We’ve encountered electricity cuts again, which are a part of daily life in Kerala and Goa. We’ve also had to get used to carrying cash around again as India is still largely a cash based society.
The pace of travel has increased as well. Even though we are in each country longer, we rarely stay in one place more than 2-3 nights. The girls don’t seem to mind too much, they just go with the flow. Sometimes they have to do homework in a car, train or plane, and other times they get to watch movies.
We been on two overnight trains in India and it’s worked out okay, even though, on the last train, two of us were in a compartment and two in the aisle bunks. Unlike African trains, Indian trains don’t have an attendant to make your bed, nor do they have a restaurant car (you have a choice of a veg or non-veg meal which will be delivered to you). On the other hand, they had A/C cars and ran on schedule for the most part.

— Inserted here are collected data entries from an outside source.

Simulation summary

| crystal | symmetry | system | functional | remark | result |
|---|---|---|---|---|---|
| Ca5PdAg4 | P4/mmm | +1% uniaxial strain along [100] | r²SCAN | - | density of states within about 0.2 eV of the Fermi energy 0.571 states/eV per atom; E_strain 0.379 meV per atom; σ_uniaxial (tensile > 0) 0.387 GPa |
| LaPtAu2 | C2/c, No. 15 | [100] axis strained uniaxially by +0.8% | vdW-DF3-opt1 | - | density of states within about 0.2 eV of the Fermi energy 0.425 states/eV per atom |
| IrNi5 | P-62m | at 16 GPa | WC | - | density of states within about 0.2 eV of the Fermi energy 1.623 states/eV per atom; DOS spin polarization near E_F -42.03 %; highest spin magnetic moment among all atomic sites 0.671 μ_B |
| Mn3AsCl2Br | Pm | -0.5% biaxial strain in the (010) plane | PBEsol | - | density of states within about 0.2 eV of the Fermi energy 0.661 states/eV per atom; DOS spin polarization near E_F -88.38 %; highest spin magnetic moment among all atomic sites 4.301 μ_B |
| TiTaMoIr | F-43m, No. 216 | - | r²SCAN | - | density of states within about 0.2 eV of the Fermi energy 0.242 states/eV per atom; mean carrier speed at the Fermi energy 4.657 10⁵ m/s; G_H 122.0 GPa; Hill Young's modulus E_H 314.5 GPa; elastic stiffness coefficient c11 467.7 GPa; elastic stiffness coefficient c12 138.7 GPa |
| IrSn2 | Fm-3m, No. 225 | - | vdW-DF-C09 | - | density of states within about 0.2 eV of the Fermi energy 0.464 states/eV per atom; mean carrier speed at the Fermi energy 7.217 10⁵ m/s; G_H 34.73 GPa; Hill Young's modulus E_H 95.74 GPa; elastic stiffness coefficient c11 188.8 GPa; elastic stiffness coefficient c12 102.5 GPa |
| V4Cr | R-3m, No. 166 | [0001] axis strained uniaxially by -1% | r²SCAN | - | density of states within about 0.2 eV of the Fermi energy 1.350 states/eV per atom; E_strain 0.508 meV per atom; σ_uniaxial (tensile > 0) -1.251 GPa |
| MoFe2B4 | Immm, No. 71 | - | PBEsol | - | density of states within about 0.2 eV of the Fermi energy 0.536 states/eV per atom; DOS spin polarization near E_F -63.12 %; highest spin magnetic moment among all atomic sites 0.697 μ_B |
| PdIn | C2/m, No. 12 | - | HSE06 | - | density of states within about 0.2 eV of the Fermi energy 0.301 states/eV per atom; G_H 43.90 GPa; Hill Young's modulus E_H 116.7 GPa; ΔE relative to the CsCl-type structure 22.51 meV per atom; Hill-averaged Poisson ratio 0.329; v_L (polycrystal) 4.189 km s⁻¹ |
| In2B2As3Sb | Fmm2, No. 42 | pressurized to 0.5 GPa | r²SCAN | - | density of states within about 0.2 eV of the Fermi energy 0.042 states/eV per atom |
| Ti2Mo3 | C2/m, No. 12 | - | LDA | - | density of states within about 0.2 eV of the Fermi energy 1.069 states/eV per atom |
| zirconium(IV) telluride | R-3m, No. 166 | - | mTASK | - | density of states within about 0.2 eV of the Fermi energy 0.106 states/eV per atom |
| YFeIn5 | P4/mmm, No. 123 | - | PBEsol | not the ground state | density of states within about 0.2 eV of the Fermi energy 0.594 states/eV per atom; DOS spin polarization near E_F -45.15 %; highest spin magnetic moment among all atomic sites 0.932 μ_B |
| Ca4Cu3Zn | Pmm2 | - | OFR2 | - | density of states within about 0.2 eV of the Fermi energy 0.627 states/eV per atom |
| TaPt4Al5 | P4/mmm, No. 123 | in the TaNi4Al5 lattice | PBEsol | - | density of states within about 0.2 eV of the Fermi energy 0.303 states/eV per atom |
| MnPtCu2 | P4/mmm, No. 123 | pressurized to 7.5 GPa | mTASK | - | density of states within about 0.2 eV of the Fermi energy 0.178 states/eV per atom; mean carrier speed at the Fermi energy 8.759 10⁵ m/s; DOS spin polarization near E_F -6.62 %; highest spin magnetic moment among all atomic sites 4.287 μ_B |
| TiSi3NbC5 | P3m1, No. 156 | - | PBEsol | - | density of states within about 0.2 eV of the Fermi energy 0.321 states/eV per atom |
| γ′-TiCo3 | - | biaxially strained by +1.5% in the (110) plane | LDA | - | density of states within about 0.2 eV of the Fermi energy 1.414 states/eV per atom; mean carrier speed at the Fermi energy 2.354 10⁵ m/s; highest spin magnetic moment among all atomic sites 0.004 μ_B |
| Ir5Ni | P4/mmm, No. 123 | - | r²SCAN+rVV10 | - | density of states within about 0.2 eV of the Fermi energy 0.946 states/eV per atom |
| Zr5Cu3 | P4/mmm, No. 123 | ε_biax = +1.5% in the (001) plane, all other strains zero | PBEsol | - | density of states within about 0.2 eV of the Fermi energy 0.843 states/eV per atom; E_strain 6.180 meV per atom; ⟨σ_∥⟩ (tension positive) 3.638 GPa |
| TiIrGe | P-62m, No. 189 | - | HSE06 | - | density of states within about 0.2 eV of the Fermi energy 0.396 states/eV per atom; G_H 99.87 GPa; Hill Young's modulus E_H 260.7 GPa; relative energy E_rel (reference: Pnma structure) 0.95 meV per atom; Hill-averaged Poisson ratio 0.305; v_L (polycrystal) 5.571 km s⁻¹ |
| SrAg2Si2 | I4/mmm, No. 139 | - | r²SCAN+D3(BJ) | - | density of states within about 0.2 eV of the Fermi energy 0.286 states/eV per atom |
| Hf4InBi | Cmmm, No. 65 | - | GAM | - | density of states within about 0.2 eV of the Fermi energy 0.698 states/eV per atom |
| Hf6ZrTiN2 | P4/mmm, No. 123 | - | LDA | - | density of states within about 0.2 eV of the Fermi energy 0.866 states/eV per atom |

Simulation summary

Calculations on In3AlSb4 (space group Amm2) with DFT-r2SCAN yield a calculated VBM–CBM gap of 0.44 eV. With HSE06+D3(BJ), we obtain for C<sub>20</sub>H<sub>8</sub>Cl<sub>4</sub>N<sub>2</sub> (space group P2<sub>1</sub>/c) (at a pressure of 3 GPa) a calculated VBM–CBM gap of 0.76 eV. Calculations on Ba2ZnMoO6 (space group Fm-3m) with DFT-HSE06 yield a calculated VBM–CBM gap of 3.74 eV. Calculations on ScU<sub>3</sub>Cu<sub>8</sub>Si<sub>8</sub> (space group I4mm) with HSE12s yield a calculated VBM–CBM gap of 0.00 eV. With r2SCANh, we obtain for Pb6STe5 (space group C2/m) a calculated VBM–CBM gap of 1.35 eV. Calculations on MnNi<sub>7</sub> (space group Fm-3m) (at a pressure of 8 GPa) with DFT-HSE06 yield a calculated VBM–CBM gap of 0.00 eV. With DFT-HSE06, we obtain for Pb<sub>2</sub>SiO<sub>4</sub> (space group Pmc2<sub>1</sub>) (at the lattice parameters of Pb<sub>2</sub>GeO<sub>4</sub>) a calculated VBM–CBM gap of 2.69 eV. Calculations on Ir<sub>2</sub>Si (space group I4/mmm) (at the lattice parameters of Pt<sub>2</sub>Si) with DFT-HSE06 yield a calculated VBM–CBM gap of 0.00 eV. Calculations on W<sub>5</sub>MoN<sub>6</sub> (space group P3m1) (ε<sub>biax</sub> = +1% in the (0001) plane) with PBEsol+DMFT yield a calculated VBM–CBM gap of 0.00 eV. Calculations on Cu<sub>2</sub>Ga<sub>2</sub>SeTe<sub>3</sub> (space group Cm) with r2SCANh yield a calculated VBM–CBM gap of 0.51 eV. Calculations on chalcopyrite CuBSe2 (space group I-42d) with DFT-HSE06 yield a calculated VBM–CBM gap of 2.41 eV. Calculations on Cd<sub>2</sub>Zn<sub>2</sub>Se<sub>3</sub>Te (space group C2) (ε<sub>biax</sub> = -1% in the (001) plane) with B1WC yield a calculated VBM–CBM gap of 1.62 eV. With DFT-HSE06, we obtain for GeIBr (space group C2/m) a calculated VBM–CBM gap of 2.73 eV. With DFT-PBEsol, we obtain for B<sub>5</sub>P<sub>2</sub>AsSb<sub>2</sub> (space group R3m) (R3m chemical order, 0% hetero-pairs) a calculated VBM–CBM gap of 0.25 eV. With DFT-HSE06, we obtain for Y<sub>3</sub>PbC (space group Pm-3m) (ε<sub>biax</sub> = +1.6% in the (110) plane) a calculated VBM–CBM gap of 0.00 eV. Calculations on CuAlSe2 (space group Fdd2) with PBEsol0 yield a calculated VBM–CBM gap of 2.87 eV. As measured, CuAlSe2 (chalcopyrite, I-42d) has a band gap of 2.67 eV (298 K). With HSE06+D3(BJ), we obtain for C12H16Cl2AuN4O2 (space group P-1) (+0.8% biaxial strain in the (001) plane) a calculated VBM–CBM gap of 0.00 eV. Calculations on Zr<sub>3</sub>Ru<sub>2</sub>Pt (space group P4/mmm) with DFT-HSE06 yield a calculated VBM–CBM gap of 0.00 eV. With DFT-HSE06, we obtain for RbInS<sub>2</sub> (space group R-3m) a calculated VBM–CBM gap of 2.94 eV. With DFT-r2SCAN, we obtain for AgSbS2 (space group Pnma) (+1% biaxial strain in the (010) plane, other dimensions held) a calculated VBM–CBM gap of 1.43 eV. In experiments on unstrained AgSbS2 (phase not stated), the band gap is 1.72 eV. Calculations on UNi<sub>4</sub>Zn (space group F-43m) with DFT-PBEsol yield a calculated VBM–CBM gap of 0.00 eV. With DFT (LDA), we obtain for CH<sub>6</sub>F<sub>6</sub>N<sub>3</sub>As (space group R-3m) (at a pressure of 1.5 GPa) a calculated VBM–CBM gap of 2.81 eV. Calculations on Nb<sub>2</sub>CSe<sub>2</sub> (space group R-3m) (starting from the C2/m structure) with HSE06+D3(BJ) yield a calculated VBM–CBM gap of 0.00 eV. Calculations on Ag<sub>3</sub>AlGa<sub>2</sub>S<sub>6</sub> (space group P31c) (+2.4% [11-20] uniaxial strain, lateral dimensions fixed) with DFT-HSE06 yield a calculated VBM–CBM gap of 2.03 eV. With PBE0-1/3, we obtain for Cr<sub>2</sub>Br<sub>7</sub>Cl (space group Cm) a calculated VBM–CBM gap of 2.75 eV. Calculations on MnPd<sub>2</sub>Al<sub>4</sub> (space group R-3m) with r2SCAN+rVV10 yield a calculated VBM–CBM gap of 0.00 eV. With HSE06+D3(BJ), we obtain for Ge<sub>3</sub>Cl<sub>8</sub> (space group F-43c) (at a pressure of 4 GPa) a calculated VBM–CBM gap of 5.03 eV. Calculations on CrSn<sub>2</sub> (space group P6<sub>2</sub>22) (ε<sub>biax</sub> = -0.75% in the (0001) plane) with optB88-vdW yield a calculated VBM–CBM gap of 0.00 eV. Calculations on Cs<sub>2</sub>ZrClBr<sub>5</sub> (space group I4mm) with DFT-PBEsol yield a calculated VBM–CBM gap of 2.69 eV. Calculations on TiMoZrS<sub>3</sub>Se<sub>3</sub> (space group R3) with rev-vdW-DF2 yield a calculated VBM–CBM gap of 0.00 eV. Calculations on Cs<sub>2</sub>AgGeBr<sub>5</sub>Cl (space group I4mm) with LAK yield a calculated VBM–CBM gap of 0.00 eV. Calculations on C<sub>9</sub>H<sub>5</sub>N (space group P-1) (at a pressure of 2 GPa) with SCC-DFTB+LJ (tight binding) yield a calculated VBM–CBM gap of 3.59 eV.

Besides Anthony getting sick in Thailand and Hannah continuing to pick at what were once bug bites, we’ve all remained healthy.
We also still have all of our luggage with us, with only a few lost/left behind items such as another water bottle, one of Hannah’s nightgowns and my sunglasses which I lost to a wave in the Arabian Sea yesterday. Anthony’s wallet fell out in the car we took to Kumily, however; the driver arranged to get it to him in Alappuzha, much to Anthony’s relief.
While the girls are keen to return to California, they have still enjoyed themselves these past two months, especially Dolphin Bay Resort and the Elephant Nature Park in Thailand.
Our minds our now turning towards our return to California. Anthony has been in contact with his work and I’m trying to figure out what to do with the girls. We’ll also have to arrange for the cats to fly back…that is if Grandma and Uncle Paul haven’t grown too attached to them!
That said, we’re all looking forward to our last stop: Italy, even though it will be 30 degrees colder than Goa! Hannah and Amy are especially looking forward to all the pasta and gelato they’ll get to have there! Anthony the history, wine and coffee, and I’m looking forward to seeing what it’s like to live in Italian apartments.
We’re soaking up the sun, sand and surf until then!